On the decrease of entropy on cooling polymer melts and an orientationally-disordered crystal

The heat capacity, Cp, measured on heating a glass in adiabatic and scanning calorimetry experiments generally shows an overshoot peak before the liquid state is reached. We argue that when estimates of Sliq, the entropy of a liquid, inadvertently include part of the Cp on the high temperature side of this peak, the decrease of Sliq with T is greater than the true decrease, and the downward curvature of the Sliq - T plot is, as an artefact, greater. This affects the super-linear extrapolation of Sliq to T below the glass to liquid transition temperature, which is basis of the theory for thermodynamic origin of glass formation.

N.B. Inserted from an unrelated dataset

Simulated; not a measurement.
{"formula": "Sr8In2Ga", "space_group": "C2/m", "property": "magnetic ground state among collinear orders", "method": {"name": "r²SCAN", "program": "dft", "known_error": "On metals with no moment on V to Ni or in an f shell in our tests, it told rightly whether a magnet has a net moment or is an antiferromagnet in 4 of 7, gave moments to 7 of 18 that have no magnetic order, and made weak magnets' moments several times too large. Its competing phases and elements may have used any of our builds. Put on one zero, their energies agreed within 0.13 meV per atom in nine of ten, but about one magnetic run in fifty ended in another state."}, "notes": ["The moments are spins alone, and a site's is that within a sphere whose radius is about 0.4 of its atom's shortest bond.", "A label such as Sr1 counts that element's sites, in the structure's order.", "The polarisation is averaged over about 0.1 eV."], "caution": "Some of these results are doubtful; see the notes after them.", "structure": {"cell": {"a": 20.335, "b": 5.795, "c": 7.976, "beta": 109.42}, "sites": [["Sr", "4i", 0.096, 0, 0.4343], ["Sr", "4i", 0.1618, 0, 0.9564], ["Sr", "4i", 0.2938, 0, 0.6968], ["Sr", "4i", 0.4734, 0, 0.2065], ["In", "4i", 0.3198, 0, 0.3004], ["Ga", "2a", 0, 0, 0]], "relaxed_in": "r²SCAN", "starting_structure": "a calculated one from the Alexandria database"}, "values": {"magnetic_order": "ferromagnetic", "kind_of_order_is_decided_in_this_method": false, "net_moment_μB_per_formula_unit": 0.99, "magnetisation_T": 0.026, "site_moments_μB": {"Sr1": 0.05, "Sr3": 0.04, "Sr4": 0.04, "In": -0.05, "Ga": -0.2}, "spin_polarisation_at_fermi_level_percent": 94, "list_of_orders": [{"order": "parallel spins", "energy_meV_per_magnetic_atom": 0}, {"order": "spins opposed in none of the Ga–Ga pairs at 5.80 Å, none at 7.98 Å and all at 10.57 Å", "energy_meV_per_magnetic_atom": 3.3}, {"order": "spins opposed in none of the Ga–Ga pairs at 5.80 Å, all at 7.98 Å and none at 10.57 Å", "energy_meV_per_magnetic_atom": 33}, {"order": "spins opposed in none of the Ga–Ga pairs at 5.80 Å, all at 7.98 Å and all at 10.57 Å", "energy_meV_per_magnetic_atom": 44}]}, "ground_state": {"method": "r²SCAN", "program": "dft", "energy_above_hull_meV_per_atom": 4}, "notes_on_the_results": {"notes": ["By their coarse meshes of k-points, the list's energies can be several meV off.", "The magnetic order is undecided, since the lowest states are too close to rank with confidence. One of them has opposed spins and no net moment, and the values are for another. DFT often gives a metal weak moments that the real one lacks, so this one's may not be real.", "This is the lowest state found from eight collinear starts. The list's distances and energies, per Ga, are from rougher runs with fewer k-points, on the structure relaxed from parallel spins. With the two compared states relaxed and with the full k-points, the best other state lies 1.1 meV per Ga higher. Most of the moment lies outside the spheres of the atoms that count as magnetic, so these energies aren't couplings between those atoms' spins. The list leaves out further states, from +49 up.", "The minority spin has a gap of 0.21 eV, with the Fermi level within 0.05 eV of its upper edge."]}}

The artefact may be avoided by, (i) using the heat capacity of a liquid, Cp,liq, measured during cooling in a scanning calorimetry experiment and (ii) by directly determining the ratio, (Cp,liq /T) = (∂Sliq /∂T)P. As examples, we analyze the Cp,liq data of two polymers measured during cooling of the melt and heating of the glass, the latter on the same time scale as used in adiabatic calorimetry, and compare the results against those obtained from dynamic measurements. We similarly analyze the Cp of an orientationally-disordered crystal. F. Simon (Z. Anorg. Allg. Chem. 203 (1931) 219–227) had provided a sigmoid shape extrapolation of Cp and sublinear extrapolation of Sexc (= Sliq – Scryst) of glycerol down to T = 60 K. We discuss it in terms of (Cp,exc /T) = (∂Sexc /∂T)P. Features of the (Cp,exc /T) against T plot agree with Simon's Sexc against T plot within experimental and analytical errors.